Hunting Back to Nature

I went deer hunting this weekend. For the first time in nearly ten years, I shot a deer. While that is a long time, I took about five years off from hunting in the middle of that, starting back up last year. For me, there is a strong connection between hunting and family. When my brother moved away and we had two babies at home, it just seemed like the right time to take a break.

I’ve hunted since I was 12, almost all of it deer. I hunt with my father, uncles, and cousins. At one point, during the weekend, I was cleaning my hunting knife and realized that my uncle had given it to me twenty-five years ago. So that weekend in November deer hunting is a long tradition that I’ve grown up around. During the five years that I took off with little children at home, I thought about hunting a lot, and what if any place it would have in my life as a father and as an option for my own boys. As they started to get a little older, I decided that it was going to be an important part of how I would teach them about the outdoors, nature, and sharing the world with other living things.

I believe that it is hard to otherwise have a connection to your food and surroundings without the experience of hunting and I wanted to provide that for my children. To do that I wanted to establish first that hunting was something that dad did. Then, we could discuss that hunting is killing an animal, but with that comes a responsibility to do it quickly and that you eat the animals that you kill. Next, if there was interest they would be able to join me to try it themselves. If they didn’t have interest, that is fine, but I felt that the progression above was necessary to provide them with a foundation from which to thoughtfully try hunting and make a decision for themselves.

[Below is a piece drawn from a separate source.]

Simulation summary

GGA-PBEsol gives Fr₃Cs₃H₂F₄ in C2/m (remark: without LO-TO splitting) a highest-frequency Γ mode without LO–TO splitting of 672 cm⁻¹. MACE-MPA-0 (machine-learned potential) gives W4VN5 in P-6m2 (remark: without LO-TO splitting) a highest-frequency Γ mode without LO–TO splitting of 570 cm⁻¹. N12 predicts that CsAgO2 in Pmmm (remark: without LO-TO splitting) has a highest-frequency Γ mode without LO–TO splitting of 533 cm⁻¹. PET-OMat-S (machine-learned potential) predicts that Ir₂Cu₂Rh in C2/m (remark: without LO-TO splitting) has a highest-frequency Γ mode without LO–TO splitting of 249 cm⁻¹. r²SCAN gives PbGe₃Si in Imm2 (-3% uniaxial strain along [010]) (remark: without LO-TO splitting) a highest-frequency Γ mode without LO–TO splitting of 420 cm⁻¹. r²SCAN predicts that ScIn₃AlN₅ in R3m (+3% uniaxial strain along [1-100]) (remark: without LO-TO splitting) has a highest-frequency Γ mode without LO–TO splitting of 740 cm⁻¹. GGA-PBEsol predicts that ZnSeF in C2 (+0.8% biaxial strain in the (001) plane) (remark: without LO-TO splitting) has a highest-frequency Γ mode without LO–TO splitting of 494 cm⁻¹. GGA-PBEsol predicts that Sc₆NiRu₂Ir₃ in C2/m (+3% uniaxial strain along [010], other dimensions held) (remark: without LO-TO splitting) has a highest-frequency Γ mode without LO–TO splitting of 277 cm⁻¹. GGA-PBEsol gives molybdenum monocarbide in Cmcm (at 4 GPa) (remark: without LO-TO splitting) a highest-frequency Γ mode without LO–TO splitting of 572 cm⁻¹. r²SCAN gives MgTiIrIn in F-43m (remark: without LO-TO splitting) a highest-frequency Γ mode without LO–TO splitting of 312 cm⁻¹. HSE gives Nb₂Mn₃Si in R3̄m (remark: doubtful: the cells may be in different spin or electronic states, so their differences needn't come from the stated change; without LO-TO splitting) a highest-frequency Γ mode without LO–TO splitting of 453 cm⁻¹. r²SCAN predicts that SrLa₂Te₂F₄ in I4/mmm (remark: without LO-TO splitting) has a highest-frequency Γ mode without LO–TO splitting of 359 cm⁻¹. PET-OMat-S+D3(BJ) (machine-learned potential) predicts that Sb2O3 in P21/c (-3.6% biaxial strain in the (010) plane, other dimensions held) (remark: without LO-TO splitting) has a highest-frequency Γ mode without LO–TO splitting of 610 cm⁻¹. Experiment gives unstrained Sb2O3 (Pccn) a highest zone-centre phonon of 683.3 cm⁻¹ (powder, Raman). r²SCAN gives CuHf₂As₃ in P4̄m2 (remark: without LO-TO splitting) a highest-frequency Γ mode without LO–TO splitting of 218 cm⁻¹. r²SCAN predicts that D019 MoCo₃ (remark: without LO-TO splitting) has a highest-frequency Γ mode without LO–TO splitting of 294 cm⁻¹. HSE predicts that InGa₄P₂As₃ in R3m (+1.2% biaxial strain in the (0001) plane) (remark: without LO-TO splitting) has a highest-frequency Γ mode without LO–TO splitting of 374 cm⁻¹. r²SCAN predicts that ordered In₀.₇₅Al₀.₂₅P in I4̄2m (-2.4% biaxial strain in the (100) plane) (remark: without LO-TO splitting) has a highest-frequency Γ mode without LO–TO splitting of 428 cm⁻¹. r²SCAN gives Sc₂InAlN₄ in P2/m (remark: without LO-TO splitting) a highest-frequency Γ mode without LO–TO splitting of 695 cm⁻¹. r²SCAN predicts that Hg₂Zn₃S₄Se in R3m (remark: without LO-TO splitting) has a highest-frequency Γ mode without LO–TO splitting of 333 cm⁻¹. rVV10 gives GeInSbSe in P3m1 (remark: without LO-TO splitting) a highest-frequency Γ mode without LO–TO splitting of 235 cm⁻¹. PET-OMAD-S (machine-learned potential) predicts that LaTaNbAu2 in I-4m2 (remark: without LO-TO splitting) has a highest-frequency Γ mode without LO–TO splitting of 183 cm⁻¹. BEEF-vdW gives Zr3Te5Se in R3 (remark: without LO-TO splitting) a highest-frequency Γ mode without LO–TO splitting of 213 cm⁻¹. r²SCAN predicts that Zr₆RuIn₂ in P6̄2m (remark: without LO-TO splitting) has a highest-frequency Γ mode without LO–TO splitting of 200 cm⁻¹. PET-OMAD-S (machine-learned potential) gives lead sulphide in P2₁/m (at 3 GPa) (remark: without LO-TO splitting) a highest-frequency Γ mode without LO–TO splitting of 252 cm⁻¹. When PbS (Fm-3m) at ambient pressure is measured, the highest zone-centre phonon is 65 cm⁻¹ (at 300 K). r²SCAN gives SnSi₂ in C2/m (remark: without LO-TO splitting) a highest-frequency Γ mode without LO–TO splitting of 496 cm⁻¹. r²SCAN gives ordered Mg₀.₈₇₅Hg₀.₁₂₅O in Pmmm (remark: without LO-TO splitting) a highest-frequency Γ mode without LO–TO splitting of 639 cm⁻¹. GGA-PBEsol gives SrNi in P6₃/mmc (on the lattice of BaNi) (remark: doubtful; without LO-TO splitting) a highest-frequency Γ mode without LO–TO splitting of 269 cm⁻¹. HSE predicts that silver(I) phosphate in P3̄m1 (+1% uniaxial strain along [11-20]) (remark: without LO-TO splitting) has a highest-frequency Γ mode without LO–TO splitting of 1027 cm⁻¹. r²SCAN+D3(BJ) gives Ti₃S₂Se₄ in P3m1 (on the lattice of Zr3S2Se4) (remark: without LO-TO splitting) a highest-frequency Γ mode without LO–TO splitting of 303 cm⁻¹. HISS gives ordered BeTe₀.₇₅Se₀.₂₅ in Amm2 (remark: without LO-TO splitting) a highest-frequency Γ mode without LO–TO splitting of 543 cm⁻¹. HSE06+D3 predicts that 1T-platinum(IV) sulfide in P3̄m1 (remark: without LO-TO splitting) has a highest-frequency Γ mode without LO–TO splitting of 352 cm⁻¹. Experimentally, PtS2 (P-3m1) has a highest zone-centre phonon of 343 cm⁻¹ (film, Raman). r²SCAN gives TiTaMnNi in F4̄3m (+1% biaxial strain in the (001) plane) (remark: without LO-TO splitting) a highest-frequency Γ mode without LO–TO splitting of 267 cm⁻¹.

I also enjoy hunting the act of hunting, sitting silently in the woods. I don’t really have another excuse available where I can actually leave home to spend hours simply sitting in the woods. I also like having the connection to the land and the animal that lives on the land, and knowing that I have the knowledge and ability to harvest such an animal to feed myself. It is meaningful to me know and remember that I harvested this deer when I and my family and friends consume the meat. I know that I don’t think often enough about where my food comes from, particularly the meat that I consume, but when an animal is harvested from the wild, that animal lived the life that it was meant to. The DNR aged the buck at four-and-a-half years, so he was an old deer as well, living years beyond that of a farm raised meat animal.

With last year and this year, I started to establish the first point of my hunting introduction plan. By going hunting, I was able to start talking with my boys about hunting. This year, I started step two. I brought the deer home and the boys were able to see it up close, both were apprehensive, but I took them with me to take it to a butcher for processing. While I have and can process a deer myself, it is something that we’ve typically had done by a butcher. First my mom, and now my wife, don’t approve of processing deer in their houses, and I can respect that, but at some point under other circumstances. I could see processing more deer myself in the future, particularly if I were to take time off in those days before Thanksgiving and have another location to complete the processing.

When we get the meat back from the butcher, my boys will have the opportunity to try the meat that I harvested for myself and them, and to talk about the deer that gave its life for us to eat. I hope that I can continue those discussions and experiences with them so that we can all appreciate our food. Maybe I’ll have one or two more hunters in the family.